1. Stay Close to the Poem. Get thoroughly intimate with the thing.
2. Know the poet. Understand it’s context and origins inside out. Get familiar with everything you can about the thing.
3. Go for Grace. Convey the essence of the thing with pith and elegance.
4. Be Wary. Don’t take other’s people’s ways of looking at the thing as your own. Own your own way of relating to and conveying the thing and ignore the noise.
5. Take a Deep Breath. Sit with it. Go away. Come back and look at it again.
What I think that Victoria is hinting at is that, in many ways, knowledge work is often an act of translation. Not from one language to another (though that undoubtedly happens, too), but within the native tongue of the knowledge worker. The translation, then, is one of culture not language, but instead of having to translate between British English and American English or Mexican Spanish and Spanish Spanish, knowledge workers have to translate between Engineering and Production or Sales and Human Resources.
After an e-mail exchange with Jack on the subject, I went back into Le Ton Beau de Marot and found this related passage that I had marked when I read it the first time. I apologize for the length, but felt it best to include the whole thing.
Distortion-free Idea Transmission: A Chimera
Any good translator’s ideal is to get across to a new group of readers the essence of someone else’s fantasy and vision of the world, and yet, as we have repeatedly seen…, the mediating agent necessarily plays a deep and critical role in doing such a job. A translator does to an original text something like what an impressionist painter does to a landscape: there is an inevitable and cherished personal touch that makes the process totally different from photography. Translators are not like cameras – they are not even like cameras with filters! They distort their input so much that they are completely unique scramblers of the message – which does not mean that their scrambling is any less interesting or less valuable than the original “scene”.

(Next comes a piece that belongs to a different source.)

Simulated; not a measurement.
{"formula": "Mg14ZnSi", "space_group": "P-6m2", "property": "Bader charges", "method": {"name": "r²SCAN, with Bader's analysis of the density", "program": "our DFT code", "known_error": "In our tests on over 100 crystals, our DFT code's and VASP's mean charges of an element differed by 0.01 e in the median, and by about 0.3 e at most, in perchlorates, where our DFT code's match a calculation with all the electrons."}, "notes": ["A Bader charge is not an oxidation state: in a salt it's usually smaller, and in an alloy it also counts how the atoms share the space.", "Our own script averages the atoms' charges, and gives any maximum of the density on a bond between two like atoms of a non-metal or metalloid to those atoms.", "Electrons between the atoms, as in an electride, count as an atom's unless the density has a maximum there."], "caution": "Some of these results are doubtful; see the notes after them.", "values": {"mean_charges_e": {"Mg": null, "Zn": -2.38, "Si": -3.24}, "mean_basin_volumes_Å3": {"Mg": 11.8, "Zn": 41.1, "Si": 49.2}, "electrons_outside_the_atoms_per_formula_unit": null}, "structure": {"cell": {"a": 6.219, "c": 10.08}, "sites": [["Mg", "2g", 0, 0, 0.2497], ["Mg", "3j", 0.8334, 0.1666, 0], ["Mg", "3k", 0.8344, 0.1656, 0.5], ["Mg", "6n", 0.4969, 0.5031, 0.2512], ["Zn", "1c", "1/3", "2/3", 0], ["Si", "1d", "1/3", "2/3", 0.5]], "relaxed_in": "r²SCAN", "starting_structure": "a calculated one from the Alexandria database"}, "ground_state": {"method": "r²SCAN", "program": "our DFT code", "energy_above_hull_meV_per_atom": 84, "magnetic_order": "none"}, "notes_on_the_results": {"notes": ["The density has maxima away from the nuclei, whose 8.61 electrons per formula unit belong to no atom.", "Some are so faint that a small change of the density could remove them. Mg has +1.02 e with them and about +0.55 without, so its charge is not settled.", "The basins leave out 24% of the cell, where the density is under 0.001 electrons per bohr³ or belongs to no atom.", "The remaining notes are on the crystal's structure and ground state.", "Learned potentials relaxed some other structures of this formula and put them higher, and DFT didn't calculate them, so one may still be lower."]}, "run_times": {"this_property": ["Our DFT code, r²SCAN single point with Bader charges (16 atoms, 847 k-points): 30 s on 16 vCPUs (Intel Xeon)."]}}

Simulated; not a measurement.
{"formula": "K3SiF7", "space_group": "P4/mbm", "property": "orbital make-up of the electronic states", "method": {"name": "r²SCAN, with Löwdin's projections of the states", "program": "our DFT code", "known_error": "In our tests on 61 crystals, our DFT code and VASP agreed within 0.05 eV on a centre and 1 point on a share nine times in ten, but another choice of orbitals often changes a share by 10 to 60% of itself, and typically moves a centre by 0.1 eV, or by 0.3 for an early metal's d and 0.7 for a metal's p."}, "notes": ["Our DFT code projects the states on free atoms' orbitals, made orthogonal by Löwdin's method, and our own script averages over energy, so counts and shares are approximate.", "A shell's centre is the mean energy of the middle 80% of its filled states, over all its element's atoms, and its marks are the means around their 10% and 90% points. Its count includes its share of the bonds, so a formally empty shell has one too.", "What a shell has below the lowest energy that is counted, as in the 2s bands of N, O and F, is left out, so its count can be short.", "Energies are from the valence-band top, and states are counted down to −12 eV, or −17 for K 3p. A shell may have gaps between its marks, so its centre is a mean and needn't be a level. Weight in a distant band can pull a mark far out, and the centre too.", "The shares of the highest filled and the lowest empty state are means over any states that are degenerate with them. Those within 0.3 eV can differ, since a flatter band nearby can outweigh that state.", "The remaining notes are on the crystal's structure and ground state.", "The gap of a halide in r²SCAN is typically 25 to 35% too narrow, by our tests."], "caution": "Some of these results are doubtful; see the notes after them.", "structure": {"cell": {"a": 7.623, "c": 5.521}, "sites": [["K", "2a", 0, 0, 0], ["K", "4h", 0.1919, 0.6919, 0.5], ["Si", "2d", 0, 0.5, 0], ["F", "2b", 0, 0, 0.5], ["F", "4g", 0.1567, 0.6567, 0], ["F", "8k", 0.3899, 0.8899, 0.2191]], "relaxed_in": "r²SCAN", "starting_structure": "a calculated one from the Materials Project"}, "values": {"filled_shells": {"K 3p": {"electrons_per_atom": 6.0, "centre_eV": -10.27, "lower_mark_eV": -10.6, "upper_mark_eV": -10.0}, "Si 3p": {"electrons_per_atom": 0.6, "centre_eV": -5.18, "lower_mark_eV": -5.3, "upper_mark_eV": -4.6}, "F 2p": {"electrons_per_atom": 5.7, "centre_eV": -2.69, "lower_mark_eV": -5.4, "upper_mark_eV": -0.4}}, "shares_within_0.3_eV_of_the_valence_band_top_percent": {"F 2p": 97, "the rest": 3}, "shares_within_0.3_eV_of_the_conduction_band_bottom_percent": {"F 2p": 1, "the rest": 98}, "shares_of_the_highest_filled_state_percent": {"F 2p": 98, "the rest": 2}, "shares_of_the_lowest_empty_state_percent": {"the rest": 100}}, "ground_state": {"method": "r²SCAN", "program": "our DFT code", "energy_above_hull_meV_per_atom": 0, "magnetic_order": "none"}, "notes_on_the_results": {"notes": ["The highest energy at which K 3p holds most of the states is −9.95 eV, and the next band begins 2.60 eV above that.", "The rest of the states lies in shells that aren't named, such as most elements' outer s, or in no orbital, as between the atoms. At the conduction-band bottom it is so large that the named shells are a poor description. Most metals' empty p shells aren't projected on, so their neighbours' counts and shares take in part of that weight."]}, "run_times": {"this_property": ["Our DFT code, r²SCAN single point with density of states (22 atoms, 80 k-points, 640-point k-mesh for the density of states): 28 s on 16 vCPUs (AMD EPYC)."]}}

A curious aspect of this analogy between the translation of a piece of text into a new language and the rendering of a scene as a painting is that the original text…plays the role of the scene in nature, rather than that of something created by a human. The original text is thus a piece of “objective reality” that is distorted by the translator/painter. But what, one might then ask, about people who read the text in the original language? Are native-language readers able to get the message as it really is, free from all the bias and distortion inevitably introduced by a scrambling intermediary?
As the letters and words of the original text leap upwards from the page into a native reader’s eyes and brain, they shimmer and shiver and then suddenly splinter into a billion intricately-correlated protoplasmic sparks scattered all over the cerebral cortex and deeper within – unique patterns in the unique mind of the unique reader that each distinct person constitutes. The idea that all native-language readers see “the same thing” falls to bits. It’s true that in the case of native-language readers, there is no intermediary human scrambler, but it’s not true that, because of this lack, there is no idiosyncratic perceptual distortion. How sad it would be if that were the case!
Since this is the theme song of George Steiner’s “After Babel”, I can think of no better way to end this chapter than to quote a few sentences from the end of his first chapter, entitled “Understanding as Translation”:
Thus a human being performs an act of translation, in the full sense of the word, when receiving a speech-message from any other human being. Time, distance, disparities in outlook or assume reference, make this at more or less difficult. Where the difficuulty is great enough, the process passes from reflex to conscious techniqe. Intimacy, on the other hand, be it of hatred or of love, can be defined as confident, quasi-immediate translation….
In short: inside or between languages, human communication equals translation.
In other words (my words): Just because everyone is told the same thing doesn’t mean that everyone hears the same thing.
Or, to be more specific to the world of knowledge management and knowledge work: Just because all of your knowledge workers have the same knowledge doesn’t mean they all “know” the same thing.